■ **Exercise objective**: According to the text on Nobel Prizes and the IT industry, in what year does the Computer History Museum's official timeline start?

■ **Document segment**:

The fact that Nobel, the inventor of dynamite, died in 1896 meant that the prizes were defined just a wee bit before the IT industry really exploded. After all, the Computer History Museum's official timeline doesn't even start until 1939.
So, if IBM, Google, Apple or some other deep-pocketed tech company wanted to make a big donation along the lines of what Sweden's central bank did in 1968, maybe it could sway the Nobel Foundation to add a prize. But it most likely wouldn't be officially called a Nobel Prize.
Meanwhile, IT/computing/telecom innovators haven't been completely ignored by the Nobel Foundation. The Nobel Prize in Physics for 2009, for example, went in part to Charles Kuen Kao, sometimes called the Father of Fiber-optic Communications.

■ **Raw data**:
First-principles data

Task: estimate the r²SCAN result for a (110)-oriented CaCo2Ga3 surface (Cmcm) (top layer half a layer of Ga, then half a layer of Ga and Ca).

■ **Task solution**: 1939